Where our very attention is bought and sold thousands of times a day.
I don’t have The Answer™, nor am I looking for one. I’m pursuing the questions I’ve been too afraid to ask because I knew there were no easy-to-monetize solutions.
What is branding doing to us?
How did we get here?
Who does this serve?
And how do I become my own person, before brand culture sells me a Safer Self®?
Disclaimer: Safer Self® is HIGHLY FLAMMABLE. Buy in at your own risk. May result in burning down your entire life.
I did it and you can, too! (But I don’t recommend it.)
I’m not closing my business or leaving the world of branding and marketing behind.

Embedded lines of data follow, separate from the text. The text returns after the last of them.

Machine-learning estimates for possibly hypothetical materials (not first-principles results)

Calculations on the (311) surface of CsLi3Ge4 in P-43m (from the bulk band edges) with ML-HSE yield an ionization energy of 3.5 eV.

Calculations on the (106) surface of tetragonal BeGe2P2 in I4_1/amd (from the bulk band edges) with ML-HSE yield an ionization energy of 5.3 eV.

Calculations on the (111) surface of tetragonal Be3MgS4 in I-42m (from the bulk band edges) with ML-HSE yield an ionization energy of 6.9 eV.

With ML-HSE, we obtain for the (101) surface of tetragonal BAlP2 in I-42d (from the bulk band edges) an ionization energy of 5.6 eV.

Calculations on the (211) surface of Ba5Ga3Se8S in P-1 (from the bulk band edges) with ML-HSE yield an ionization energy of 4.8 eV.

Calculations on the (101) surface of thortveitite-type Cu2As2O7 (from the bulk band edges) with ML-HSE yield an ionization energy of 8.7 eV.

With ML-r²SCAN+rVV10, we obtain for the (021) surface of orthorhombic MgB4O7 in Pmn2_1 (from the bulk band edges) an ionization energy of 7.9 eV.

Calculations on the (110) surface of tetragonal Sr4Sb2Se in I-42d (from the bulk band edges) with ML-HSE yield an ionization energy of 3.5 eV.

With ML-r²SCAN+rVV10, we obtain for the (121) surface of tetragonal Tl3BiCl6 in P4_2/m (from the bulk band edges) an ionization energy of 6.6 eV.

Calculations on the (010) surface of orthorhombic LaWO3 in Pbcm (from the bulk band edges) with ML-r²SCAN yield an ionization energy of 3.2 eV.

Calculations on the (110) surface of cubic Cs2TeS6 in Fm-3m (from the bulk band edges) with ML-HSE yield an ionization energy of 5.5 eV.

With ML-r²SCAN, we obtain for the (211) surface of LiBaAgSnS4 in I-4 (from the bulk band edges) an ionization energy of 5.2 eV.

crystal & space group & system & theory & remark & result \\
\hline
CaTiO3 & P-1 & (100) surface & ML-r²SCAN & - & E_vac − E_VBM 6.40 eV \\
Sr2Sc2Se5 & C2/c & (110) surface & ML-r²SCAN & - & surface energy σ 0.54 J/m² \\
AuNi2Co6Cr17S34 & R3m & - & ML-r2SCANh & - & predicted band gap 0.82 eV \\
BP4S3Br3 & P21/m & native B interstitial & ML-HSE & further charges may be stable & (+1/0) level relative to the valence band maximum 1.56 eV \\
YTl2Sb4O12Cl & P222 & vacant Sb site & ML-r2SCAN+rVV10 with HSE06 band edges & further charges may be stable & (0/-1) level relative to the valence band maximum 0.70 eV \\
Al2Ge2O7 & C2/c & - & ML-r2SCAN+rVV10 & - & formation energy -2.51 eV per atom \\
Bi2WO10Te2 (11-1) surface & C2/c & from the bulk band edges & ML-r²SCAN & - & E_vac − E_VBM 6.11 eV \\
W2HgSe2S2 & R-3m & - & ML-r²SCAN & - & bulk modulus B0 37.7 GPa \\
Ni5Ti6 (211) surface & P4/mmm & - & ML-r²SCAN & - & work function Φ 3.83 eV \\
TaC(100) (Fm-3m)/As2Te3(100) (C2/m) stack & - & - & ML-r2SCAN+rVV10 with HSE06 band edges & this method failed a lab check & Schottky barrier to the conduction band 0.09 eV \\
TeO2-Nb2O5-WO3 glass (25.8 mol% Nb2O5 and 16.4 mol% WO3, balance TeO2) & - & - & ML-r²SCAN & a learned potential made the glass & DC dielectric constant 24.4 \\
Ga4CdAs4S & R3m & Mg on the Ga site & ML-HSE & further charges may be stable & (0/-1) level relative to the valence band maximum 0.03 eV \\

{"compound": "NiKF6", "space_group": "No. 2", "method": "ML-r2SCAN+U", "magnetization [T]": 0.081}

I’m still working with rulebreakers and renegades who have stuff to sell, but want to take their souls off the market.
The difference is, I’m finally being honest about the fact that I specialize in questions, not The Answer™.
My 12 years in the business of branding has shown me that when people hire an agency, they give up their agency, and default to whatever Safer Self® their strategist suggests. (And it’s usually in the shape of a dickfunnel.)
The age of the personal brand isn’t black and white, but the industry conversation about branding is.
Here, I deal in rainbows.
Which I love/hate to say...is very on brand for me.